**Exercise instructions**
Please count the lines below that hold the word "lattice" and give the count without any other text.

*** Block opens ***

GaTaC2 (R3m); MACE-MPA-0 (machine-learned potential); GH 57.75 GPa; Young's modulus (Voigt–Reuss–Hill average) 153.8 GPa; elastic constant C11 258.5 GPa; elastic constant C12 107.0 GPa; elastic constant C13 108.5 GPa; elastic constant C33 208.7 GPa
Ga₄AgAu (Pmn2₁); DFT (PBE); average DOS within approximately ±0.4 eV of the Fermi level 0.327 states/eV per atom
Ga₃AlO₆ (R3), +3% equibiaxial strain in (0001); DFT-LDA; volume per atom 9.6 Å3/atom
VSiC₂ (P3m1), in the NbSiC₂ lattice; DFT (PBE); net spin moment 0.23 Bohr magnetons per atom
Hg₄PbS₅ (Imm2), -1% equibiaxial strain in (100); PBE+D3; calculated Eg (direct) 0.831 eV
wurtzite AlSb (P6₃mc); DFT (PBEsol); unit cell dimension a 4.349 Å; c 7.161 Å; volumetric mass density 4.212 g/cm³; mean nearest-neighbor separation 2.668 Å; shortest Sb–neighbor distance in the first coordination shell 2.668 Å; maximum first-shell bond length around antimony 2.678 Å [observed: AlSb (F-43m): density = 4.18 g/cm³ (solid at its melting point)]
zinc-blende SiGe (F-43m); optB88-vdW; volume per atom 22.2 Å3/atom
Sn₂Al₂Sr₃ (Immm), +4.5% biaxial strain parallel to (001), zero out-of-plane strain; MACE-MPA-0 (machine-learned potential); E_strain 29.91 meV atom⁻¹; average in-plane stress (tensile positive) 2.913 GPa
PtHfS₂Se₂, nanosheet; PBE0@PBE (remark: doubtful); VBM depth below vacuum 6.19 eV
Cu₂Cl₃ (R3̄c); DFT-LDA; volumetric mass density 4.573 g/cm³; mean nearest-neighbor separation 2.365 Å; unit cell dimension a 5.984 Å; c 16.40 Å; ⟨d⟩ from the Cu site to its 6 NNs 2.408 Å
cubic Laves phase LaAl2 (Fd-3m); WC; calculated bandgap energy 0.00 eV [observed: band gap = 0 eV (a metal, no gap)]
Pt3TeSSe4, sheet, +1.6% uniaxial strain along a shortest lattice vector, other dimensions held; DFT (PBE) (remark: doubtful); VBM depth below vacuum 5.82 eV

Calculated properties

## Ca2MgPAs in Cmc21, No. 36
DFT-PBEsol results
softest optical mode frequency at q = 0 (negative if unstable): 95.36 cm⁻¹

| Crystal | Space group | System | Functional | Remark | Result | experimental value |
|---|---|---|---|---|---|---|
| O6 Pb2 Sn1 Zr1 | Pmm2 | - | TPSS | - | calculated band gap 2.76 eV | - |
| Ir1 Ni1 Si2 Ti2 | P2$_1$/m | - | WC | - | calculated band gap 0.00 eV | - |
| Bi1 S4 Sb1 Sn1 | I$\bar{4}$m2 | - | GGA-PBE | - | atomic volume 25.8 Å^3/atom | - |
| ordered In$_{0.5}$Ga$_{0.5}$N | P3m1 | under 6 GPa | GGA-PBEsol | - | calculated band gap 0.42 eV | In0.5Ga0.5N (alloy, wurtzite, P63mc): band gap 1.75 eV (film, 295 K, optical absorption) |
| Ca6SnPbO2 | Fm-3m | - | GGA-PBE | - | VRH shear modulus G 44.20 GPa; aggregate Young's modulus Y (VRH) 103.9 GPa; c$_{11}$ 102.8 GPa; c$_{12}$ 28.55 GPa; c$_{44}$ 49.67 GPa; Poisson's ratio (Hill) 0.175 | - |
| Pt2Pd3Ge2Sn3 | P3m1 | at 6 GPa | SCAN | - | DOS near E$_F$ (about ±0.2 eV) 0.436 states/eV per atom | - |
| AgIn2Sn2 | I4/mmm | - | GGA-PBEsol | - | atomic volume 23.9 Å^3/atom | - |
| MnP-type NiSi | Pnma | - | GGA-PBE | - | DOS near E$_F$ (about ±0.2 eV) 0.289 states/eV per atom | - |
| ordered Zr$_{0.5}$Ti$_{0.5}$GeSi | F222 | ε$_{biax}$ = +1.5% in the (001) plane, all other strains zero | GGA-PBE | - | DOS near E$_F$ (about ±0.2 eV) 0.363 states/eV per atom; total energy per atom referenced to zero strain 6.071 meV atom⁻¹; mean in-plane stress (negative in compression) 3.964 GPa | - |
| Bi1 Li2 Nb1 O6 | R3 | -1.5% (0001) biaxial strain | GGA-PBEsol | - | average electron effective mass 0.60 m0 | - |
| Mo1 O5 V1 | - | atomically thin sheet, -1% in-plane uniaxial strain perpendicular to the shortest lattice vector | GGA-PBEsol | doubtful | maximum atom-resolved spin moment 0.338 Bohr magnetons | - |
| ordered MoS$_{0.5}$Se$_{1.5}$ | - | atomically thin sheet, biaxial in-plane strain ε = -0.75% | GGA-PBEsol | doubtful | CBM depth below vacuum 4.02 eV | - |
| ordered Sn$_{0.5}$Ge$_{0.5}$S$_{0.25}$Te$_{0.75}$ | Cm | +1% (010) biaxial strain | GGA-PBE | - | calculated direct band gap 0.517 eV | - |
| Ag1 Co4 Cu3 | I4/mmm | uniaxial strain ε = +0.8% along [001] | GGA-PBE | - | a-axis length 3.542 Å; c 15.60 Å; mass density 9.065 g cm⁻³; average nearest-neighbor distance ⟨d$_{NN}$⟩ 2.505 Å; minimum first-shell coordination distance d$_{min}$ of Cu 2.505 Å; maximum first-shell bond length around copper 2.701 Å | - |
| Ti3MoSi3Ge | Pmm2 | +2.4% biaxial strain in the (001) plane, other dimensions held | GGA-PBEsol | - | average nearest-neighbor distance ⟨d$_{NN}$⟩ 2.581 Å; minimum first-shell coordination distance d$_{min}$ of Ge 2.629 Å; maximum first-shell bond length around germanium 2.954 Å | - |
| B2 HfRu | - | -3% (110) biaxial strain | MACE-MPA-0 (machine-learned potential) | - | atomic volume 16.5 Å^3/atom | unstrained HfRu (Pm-3m): volume 16.90 Å³/atom (diffraction) |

*** Block closes ***

**Solution for this exercise**
3